It was a fad about a decade ago. When I first made blooming bread, I used a crusty loaf baked free form and we had a lot of fun eating it. It was gone so fast I had to make it again and again until my family starting hankering for something else. Right. You can have too much of a good thing.
But it’s been a decade. I asked my younger daughter, Alex, to make milk bread so I could redo the photos of another recipe. But Alex made more than enough and I figured I might as well use one loaf to make blooming bread and publish a new recipe for it.
As the title of the post says, the bread in this recipe was filled with bacon. If you’re not a fan of bacon (who isn’t?), you may substitute ham or sausage meat. Or even canned luncheon meat, in fact. If using ham, you don’t need to pan fry it. But sausage meat or canned luncheon meat you definitely need to precook until nicely browned.
How do you cut the bread? Use a serrated knife to cut the loaf. Cut into slices first then turn the bread and cut those slices into squares. Don’t cut all the way through. You want the bottom uncut; otherwise, the bread will not “bloom” during baking. I’d say cut the bread almost all the way through.
The next step is stuffing the bread. The cheese goes in first. Slices or shredded? Cheese slices are easier to insert. But I wouldn’t recommend those pre-sliced cheese slices meant to go on top of a burger. That’s too soft to handle. I prefer a block of cheese than can be cut into rather thick slices.
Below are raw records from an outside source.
When Ba3 Sn2(102) [No. 96] is calculated with r²SCAN, the surface energy is 0.49 J/m². When Bi24 Re1 Se24 Te23 [No. 1] is calculated with r2SCAN+rVV10, the density is 7.32 g/cm³, the energy above competing phases is 113 meV/atom, the cohesive energy is 2.89 eV/atom and the states at Fermi level is 0.02 per eV per atom. When La2 O1 Y2 [No. 123] is calculated with r2SCAN+rVV10, the density is 5.91 g/cm³, the energy above competing phases is 49 meV/atom, the cohesive energy is 5.26 eV/atom and the states at Fermi level is 0.72 per eV per atom. When Ca4 O19 Ta6(100) [No. 197] is calculated with r²SCAN, the surface energy is 0.99 J/m². When Mg2SnGeP4 [I-4] is calculated with r²SCAN, the bulk modulus is 67 GPa. When B1 Sc1 Zr3 [No. 221] is calculated with r²SCAN, the largest atomic moment is 0.22 μB, the magnetisation is 0.00 T, the size of the spin polarisation at Fermi level is 0.00 % and the lead of parallel spins over the best other order is -6.4 meV per magnetic atom. When zinc-blende CdTe [F-43m] is calculated with r2SCAN+rVV10, the calculated band gap is 1.17 eV. Measurements on CdTe (F-43m) find a band gap of 1.5 eV (zinc blende). When As4 Ba3 H2 O14 [No. 15] is calculated with r²SCAN, the density is 4.48 g/cm³, the energy above competing phases is 9 meV/atom and the cohesive energy is 4.67 eV/atom. We ran r2SCAN+rVV10 on B2 OsAl(100) and found that its work function is 4.16 eV. We ran r²SCAN on B2 LiPd and found that its net magnetic moment is 0.00 μB per atom. We ran r²SCAN on the fluorine interstitial (F_i) in Hf2 Se1 [No. 194] and found that its binding energy of one added F atom is 3.57 eV, its volume that one added F atom takes up is 7.0 Å³ and its change of the cell's net moment with one F atom added is 0.00 μB. We ran RPA on RPBE's orbitals, for r2SCAN+rVV10's lowest face on TiCuGa2 [P4/mmm] and found that its surface energy by the RPA is 1.84 J/m². When B1 O3 Sb1 Sr3(11-28) [No. 194] is calculated with r²SCAN, the surface energy is 0.83 J/m². When Ca2 Rh3 Si1(10-11) [No. 166] is calculated with r²SCAN, the adsorption energy of whole N2 in r2SCAN is -1.28 eV. When ordered Mg0.5Hg0.25Zn0.25Te [No. 121] is calculated with r²SCAN, the bulk modulus is 41 GPa. We ran r²SCAN on Cd12 Fe1 Hg11 O24 [No. 12] and found that its volume is 15.7 Å³ per atom. We ran r²SCAN on Cu1 Ni1 Si2 Y1 [No. 119] and found that its net magnetic moment is 0.00 μB per atom. When O6 Sb1 Sc1 Zn2 [No. 146] is calculated with r²SCAN, the density is 5.88 g/cm³, the energy above competing phases is 8 meV/atom and the cohesive energy is 4.81 eV/atom. When La2MgNiO6 [R-3] is calculated with HSE, the calculated band gap is 2.70 eV. We ran HSE on Cd2 Cu1 Ga1 S4 [No. 121] and found that its formation energy is -0.73 eV per atom. We ran r2SCAN+D4 on Ac3 N2 [No. 70] and found that its density is 9.34 g/cm³, its energy above competing phases is 56 meV/atom and its states at Fermi level is 0.50 per eV per atom. When a neutral iron-site vacancy (V_Fe) in Fe6 Ga6 Mn1 [No. 166] is calculated with r²SCAN, the change of the net moment by a vacancy is -2.01 μB. We ran r²SCAN on BaPt [P63/mmc] and found that its density is 8.91 g/cm³, its energy above competing phases is -40 meV/atom and its states at Fermi level is 0.25 per eV per atom. We ran r²SCAN on Co6 Li1 Y12 [No. 204] (face: (1 1 0), element: Co) and found that its surface energy of the lowest termination of (110) is 0.75 J/m² and its share of Co in (110) as seen from above is 13 %. When Ba16CeHf7O32 [P4/mmm] is calculated with PBE0, the density is 7.18 g/cm³ and the energy above competing phases is 8 meV/atom. We ran r2SCAN+rVV10 on cubic perovskite KTaO3 and found that its formation energy is -2.98 eV per atom. In experiments on KTaO3 (Pm-3m), the formation enthalpy is -1408 kJ/mol (perovskite, powder, calorimetry). When rock-salt ScSb is calculated with RPA on RPBE's orbitals, for r2SCAN+rVV10's lowest face, the surface energy by the RPA is 0.70 J/m². We ran r²SCAN on C24 Mg16 Ni1 [No. 5] (no spin) and found that its volume is 10.9 Å³ per atom. We ran r2SCAN+rVV10 on HgCd4Se5 [R3m] and found that its volume is 28.5 Å³ per atom. When Bi1 Ca2 Ga1 O6 [No. 14] is calculated with r²SCAN, the net magnetic moment is 0.00 μB per atom. We ran r2SCAN+U on Ga7 Mo8 O32 Rh1 [No. 42] and found that its formation energy is -1.98 eV per atom. When La27Ir17Au [P1] is calculated with r²SCAN (remark: the magnetic order is undecided), the net magnetic moment is 0.04 μB per atom.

Simulation summary

compound; functional; remark; result
Ti2Ga3 on InAlP2(001); r2SCAN with HSE06 band edges; this method failed its lab check; "electron injection barrier 0.93 eV; hole injection barrier 1.30 eV"
titanium dioxide (100) (P42/mnm) with a titanium hydride (112) overlayer; r2SCAN+rVV10; -; "smallest cross-interface atomic separation 1.91 Å; interfacial dipole shift -2.20 eV"
VPd3 on O-terminated diamond(110); r2SCAN with HSE06 band edges; this method failed its lab check; "electron injection barrier 3.39 eV; hole injection barrier 1.91 eV"
GST124(0001) with a titanium aluminide (101) overlayer; r2SCAN+rVV10; this method failed a lab check: work of separation; work of separation 1.09 J m-2
amorphous BeSiO3 on GaN; r2SCAN meta-GGA; a learned potential made the glass; "gate dielectric density 2.253 g/cm3; insulator's high-frequency relative permittivity ε∞ 2.289"
K3OI(110) with a hexagonal cadmium sulfide (11-20) overlayer; r2SCAN+rVV10; -; "work of separation 0.52 J m-2; smallest cross-interface atomic separation 2.04 Å; interfacial dipole shift 2.83 eV"
NbGa3 on c-BN(110); r2SCAN with HSE06 band edges; this method failed its lab check; "electron injection barrier 2.73 eV; hole injection barrier 3.05 eV"
germanium(100)/zinc gallate (100); r2SCAN+rVV10 with HSE06 band edges; -; "valence band step from ZnGa2O4 to Ge 3.62 eV; conduction band step from ZnGa2O4 to Ge -0.12 eV"
P6222 NbGe2(10-11) on Pca21 ZrO2(100); r2SCAN+rVV10; -; "smallest cross-interface atomic separation 2.03 Å; interfacial dipole shift -0.24 eV"
largely disordered Zr3Ni electrode on a-HfO2; r2SCAN meta-GGA; a learned potential made the glass; "work function of the separated electrode 3.374 eV; unrelaxed W_sep 4.126 J m-2"
Mo0.25W0.75Te2/HfSSe van der Waals heterostructure; r2SCAN+rVV10 with HSE06 band edges; unreliable, as it has next to no gap; conduction band step from HfSSe to Mo0.25W0.75Te2 1.083 eV
gallium nitride channel with an a-Mg0.5Ta0.5O1.07N0.46 dielectric; r2SCAN meta-GGA; a learned potential made the glass; "gate dielectric density 6.417 g/cm3; insulator's high-frequency relative permittivity ε∞ 4.438"
4H-SiC channel with an a-Si2Tm2O7 dielectric; r2SCAN meta-GGA; a learned potential made the glass; "gate dielectric density 5.554 g/cm3; insulator's high-frequency relative permittivity ε∞ 2.882"
Hf3Si2 on silicon(100), with Er segregation; r2SCAN meta-GGA; -; interface energy 0.65 J m-2
distrontium silicide (100) with an AlInN2(010) [wurtzite (10-10)] overlayer; r2SCAN+rVV10; -; "work of separation 1.99 J m-2; smallest cross-interface atomic separation 2.44 Å; interfacial dipole shift 2.07 eV"
NiMnSb(110) on top of InGaP2(100) [zincblende (110)]; r2SCAN+rVV10 with HSE06 band edges; this method failed a lab check: a barrier's change between two metals on one substrate; "electron injection barrier 0.68 eV; hole injection barrier 1.10 eV"
Lu3Si5 on aluminum arsenide (001); r2SCAN meta-GGA; -; interface energy 0.31 J m-2
BaAgP(0001)/sodium lutetium sulfide (0001); r2SCAN+rVV10 with HSE06 band edges; -; "valence band step from NaLuS2 to BaAgP 2.64 eV; conduction band step from NaLuS2 to BaAgP 0.13 eV"
potassium selenide (110) with a dimolybdenum nitride (100) overlayer; r2SCAN+rVV10; this method failed a lab check: work of separation; work of separation 0.87 J m-2
CaSnF6(01-12)/lanthanum disilicate (001); r2SCAN+rVV10 with HSE06 band edges; -; "valence band step from La2Si2O7 to CaSnF6 -3.54 eV; conduction band step from La2Si2O7 to CaSnF6 -2.52 eV"
P6/mmm YSi2(10-10) on C2/m Al2O3(100); r2SCAN+rVV10; this method failed a lab check: work of separation; work of separation 0.35 J m-2
lanthanum oxyorthosilicate (10-1) with a silica(100) (I-42d) overlayer; r2SCAN+rVV10; -; "work of separation 1.24 J m-2; smallest cross-interface atomic separation 1.62 Å; interfacial dipole shift 0.94 eV"
yttrium phosphate (100) (zircon structure) covered by titanium(0001); r2SCAN+rVV10; -; interfacial distance 1.79 Å
titanium disilicide on germanium(110); r2SCAN with HSE06 band edges; -; "electron injection barrier 0.42 eV; hole injection barrier 0.24 eV"
thallium on In2AsP(110); r2SCAN with HSE06 band edges; "this method failed a lab check: a barrier's change between two contacts on one III–V crystal; this method failed a lab check: a barrier's change between two nitrides or other such compounds on Si or Ge"; "electron injection barrier 0.05 eV; hole injection barrier 0.70 eV"
platinum(100) with a trigonal lanthanum oxide (0001) overlayer; r2SCAN+rVV10; "an idealized interface; this method failed its lab check"; "inverse interfacial capacitance density including ionic relaxation 0.5 m²/F; relaxed-ion EOT penalty 0.2 Å"
discandium carbide (0001) on top of arsenic triselenide (010); r2SCAN+rVV10 with HSE06 band edges; this method failed a lab check: a barrier's change between two metals on one substrate; "electron injection barrier 0.94 eV; hole injection barrier 1.03 eV"
iron platinum (101) on top of lanthanum oxyorthosilicate (010); r2SCAN+rVV10 with HSE06 band edges; this method failed a lab check: a barrier's change between two metals on one substrate; "electron injection barrier 2.78 eV; hole injection barrier 3.46 eV"
scandium niobate (010) with a hexagonal cadmium sulfide (11-20) overlayer; r2SCAN+rVV10; -; "work of separation 0.85 J m-2; smallest cross-interface atomic separation 2.30 Å; interfacial dipole shift 0.22 eV"
V3Ru on amorphous Al2O3; r2SCAN meta-GGA; a learned potential made the glass; "work function of the separated electrode 3.885 eV; unrelaxed W_sep 2.898 J m-2"
R-3m CaCN2(01-12) on P63/mmc InSe(0001); r2SCAN+rVV10 with HSE06 band edges; -; "valence band step from InSe to CaCN2 0.01 eV; conduction band step from InSe to CaCN2 3.74 eV"
InP0.5625Sb0.4375/gallium antimonide interface on a (001) GaSb substrate; HSE06 + SOC; -; "conduction band step from InP0.5625Sb0.4375 to GaSb 0.413 eV; valence band step from GaSb to InP0.5625Sb0.4375 -0.336 eV; calculated bandgap of InP0.5625Sb0.4375 0.513 eV; calculated bandgap of GaSb 0.589 eV"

To prevent the bread from drying out during baking, there’s melted butter poured carefully between the bread squares. Salted or unsalted butter? That depends on the cheese you’re using. If the cheese is salty, then pair it with unsalted butter. If using a bland cheese like mozzarella, use salted butter.
After the bread has been buttered, the crevices are filled with crispy browned bacon. The bread is covered with foil loosely and baked. What’s the foil for? And why does the bread have to covered loosely?
The objective here is to melt the cheese and, at the same time, lightly toast the bread. The foil prevents the top (and the bacon) from turning too brown. This is especially true if you want to use an air fryer rather than a regular oven. The foil covers the bread loosely so that there is no steam buildup which will make the bread soggy.
To serve my blooming bread, I sprinkled the top with grated Parmesan and sliced scallions. Then, I placed it on a plate and surrounded it with sliced lettuce.
Blooming bread with bacon and cheese
- Preheat the oven to 320F.
- Cut the bacon into thin strips and fry in an oil-free pan until browned and crisp. Drain on a stack of paper towels.
- Without going all the way through, cut the bread into thick slices then turn the bread at a 45-degree angle the bread and cut again to form squares.
- Stuff each cut with a slice of cheese.
- Drizzle melted butter into the crevices evenly.
- Fill the crevices with bacon.
- Place the stuffed bread in an oven-safe dish and cover loosely with foil.
- Bake at 320F for 10 minutes then remove the foil, turn up the heat to 350F and bake for another five minutes.
- Sprinkle crumbled Parmesan and scallion over the bread and serve immediately.